Has a silver bullet solution been found?

Although the concept is new, governments are implementing policies that are modelled on the circular economy. The circularization of resources has many social, economic and environmental benefits. This solution, which integrates various spheres, is a way forward for future business and corporate models.

Some potential barriers have also been identified from the studies. It would not be possible to sustain endless economic growth on a finite planet. The concept does not seem to take this factor into account [13]. A country’s GDP growth can cause a rebound effect and reduce the environmental benefits expected by increased industrial production and individual consumption [2]. Businesses may have fewer new opportunities to expand their markets, and job creation may not be as broad as promised. Also, to allow a leek proof circular system, a change of mentality is needed among politicians, businesses and consumers.  A major reshaping of the pillars of communities is needed, a change that is not so simple and quick to induce. Finally, a lot of power is left to businesses and little to consumers. Since businesses still own property, this factor can contribute to social and economic inequalities as well as dependence on corporations. Some may see these factors as brakes and challenges that the circular economy could face [13].

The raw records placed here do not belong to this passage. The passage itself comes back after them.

Calculated properties

With AM05, we obtain for a film, in (100) orientation, of Fe4YGe2 (t ≈ 7 Å, outermost Ge atoms replaced with Pb) a D(E) averaged from about 0.2 eV below to about 0.2 eV above E_F of 0.986 states/eV per atom, a DOS spin polarization near E_F of -15.31 % and a maximum local spin moment of 1.986 μ_B.
With r²SCAN, we obtain for the (10-10) surface of K2NaBi (space group P63/mmc) (4.9 Å film) an average nearest-neighbor distance of 3.143 Å, an extent of the slab's atomic coordinates along the surface normal of 3.965 Å and a min. internuclear distance of 2.859 Å.
Calculations on a neutral Ge vacancy in SnGeSTe (space group Pm) (32-atom cell) with GGA-PBEsol yield an avg. 1NN radial relaxation around the defect (+ outward, − inward) of 0.725 Å and a max. displacement of host atoms of 0.731 Å.
With r²SCAN, we obtain for the (11-20) surface of SrMg2Rh (space group R3m) (4.6 Å film) a D(E) averaged from about 0.2 eV below to about 0.2 eV above E_F of 0.491 states/eV per atom.
With RS-DDH, we obtain for MnGa2Se4 (space group I-4) a theoretical largest spacing between adjacent energy levels near the Fermi level of 2.373 eV, a theoretical energy gap between occupied and unoccupied states of 2.373 eV and a maximum local spin moment of 4.443 μ_B. In the lab, it shows an optical gap of 2.5 eV (at 298 K, from a Tauc plot of absorption, on a single crystal) and an ordered moment of 4.8 μB (for Mn, neutron powder diffraction at 4.2 and 3 K).
Calculations on Ba4GeBr4 (space group P-1, No. 2) with r²SCANh yield a theoretical bandgap energy of 1.05 eV.
Calculations on Ni5Fe(110) (space group Pmmm, No. 47) (4.0 Å slab) with GGA-PBEsol yield an E_surf of 2.29 J/m2.
With HSE, we obtain for ScCa2O3(001) (space group Immm, No. 71) (9.9 Å slab) a theoretical bandgap energy of 0.00 eV.
Calculations on Hf3Ca2O8 (space group C2/m, No. 12) with HSEsol yield a theoretical smallest direct gap of 5.919 eV.
Calculations on AgPdLaMg(11-20) (space group R3m, No. 160) (9.3 Å slab) with HSE yield a work function φ of 3.42 eV.
With HSE, we obtain for Ag2Mg3Sr (space group P6/mmm, No. 191) a D(E) averaged from about 0.4 eV below to about 0.4 eV above E_F of 0.442 states/eV per atom.
Calculations on Cu2MgSiS2Se2(110) (space group Fmm2, No. 42) (13.8 Å slab) with BEEF-vdW (remark: doubtful: it includes the strain energy of another functional's geometry) yield an E_surf of 0.64 J/m2.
{"compound": "In2SnS", "space_group": "I-42d", "system": "point defect Sb_Sn, sublattice concentration 1/8", "method": "DFT-PBEsol", "ΔE_sub [eV]": 0.09}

Complex issues, of course, do not have simple solutions. However, the circular economy is rethinking the traditional linear economic model that is in great need of refreshment, due to a lack of resources to feed it ad vitam aeternam. Rethinking and reshaping the future through creativity, innovation, energy and industrial symbiosis is necessary to ensure the prosperity of present and future generations. The circular economy is a sustainable collective movement that binds consumers, businesses and governments together to form thriving healthy and environmentally responsible communities.